__Problem description__:
Using the passage on Lewis's two pictures of the Church, answer these short questions:
1. What is named as the most basic element of the Church, in which its flawed surface image finds its root?
2. What does Christ tirelessly mine and shape in the quarry?
3. To what is the miniature form of the glorious triumphant Church compared?

__Text segment__:
■ ■ ■ ■ ■ ■ ■

Lewis draws two pictures here:

1) the triumphant Church that Christ has labored to build day after day, year after year, for two thousands years since He rose from the dead

and 2) the unattractive, flawed, surface image of the Church, which finds its root in its most basic element: other human beings.

On the surface, the Church is full of unpolished, imperfect people who gather in imperfect church buildings and are not talented in running perfect services that perfectly edify everyone in the room in a perfect way.

Yet, this imperfect day-to-day, mundane, unattractive Church is the foundry where Christ does His most precious work. It is the quarry where He tirelessly mines and shapes His living stones for His Father’s temple.

That glorious triumphant Church does indeed exist in every individual Christian in a miniature form – like a miniaturized scale model of New York City in a snow globe.

But we have to look hard for it – in others, yes, but also in ourselves. We have to have eyes of the Holy Spirit, not eyes of the flesh. We have to see other people with heavenly thinking, not earthly thinking.

If we see as Jesus sees, we will see the breathtaking sparkle and awe-inspiring glory of His Bride twinkling in the eyes of every genuine Christian who carries the Spirit of Christ within his or her heart.

■ ■ ■ ■ ■ ■ ■

__Provided data__:
Calculated properties

Sr₂CeIrO₆ (P2₁/c) by PBEsol -> closest atom–atom distance 1.988 Å
FeCo₃Ge (Cmcm) by PBEsol -> E_f -0.13 eV/atom
Mg₆Sc₆ZrTi₂ (Fmmm) by PBEsol -> E_f -0.02 eV/atom
AgNi₂GaF₈ (Cmmm) by PBEsol+DMFT -> theoretical band-gap energy 3.18 eV
Zr₂Pt₃Si₄ (P2₁/c), neutral vacant silicon site (11-fold site), 36 atoms per supercell by r2SCAN (remark: doubtful: the cells may differ in a second way, such as a distortion that only some of them made, so their differences needn't come from the stated change) -> largest atomic shift in the host crystal 0.237 Å
alpha-MoO₃, iron atom occupying a molybdenum lattice site, dopant: Fe, 12.5% by r2SCAN+rVV10 (remark: doubtful) -> theoretical width of the largest electronic gap close to EF 0.955 eV, theoretical electronic gap between occupied and empty levels 0.955 eV; vs expt.: undoped MoO3 (orthorhombic alpha-MoO3, Pnma): band gap = 3.2 eV
Sb2SSe2 (R3m), sheet, 3 layers by HSE06+D3 -> theoretical Eg^dir 0.415 eV; vs expt.: Sb2SSe2 (alloy, Pnma): band gap = 1.25 eV (nanostructure, optical absorption)
NbVMo₃ (Cmcm), (001) face, 6.6 Å thick layer by r2SCAN+D3(BJ)-ATM -> surface energy per unit area 3.20 J m⁻²
Ni7Zn3 (C2/m), (110) surface, 10.3 Å film by HSE06 (remark: doubtful: it includes the strain energy of another functional's geometry) -> surface energy per unit area 1.61 J m⁻²
Fe₂Pd₃Pt₃ (Fmmm) by LDA (remark: not the ground state) -> mean atomic volume 13.8 Å3/atom
Ta2Re3W2 (Cm) by PET-OMAD-S (machine-learned potential) -> Voigt–Reuss–Hill shear modulus 109.1 GPa, Young's modulus (Voigt–Reuss–Hill average) 290.9 GPa, maximum phonon frequency at Γ (simulation cell) 200.4 cm^-1, energy of mixing ΔE_mix (reference states: Ta₂W₅ and Ta₂Re₅, both in space group C2/m) -54.69 meV/atom, νH 0.333, longitudinal acoustic velocity (polycrystalline average) 4.733 km/s
CuCd₂GaTeS₃ (Cm) by r2SCAN -> E_f -0.63 eV/atom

■ ■ ■ ■ ■ ■ ■

__Result of the exercise__:
1. Other human beings.
2. His living stones for His Father's temple.
3. A miniaturized scale model of New York City in a snow globe.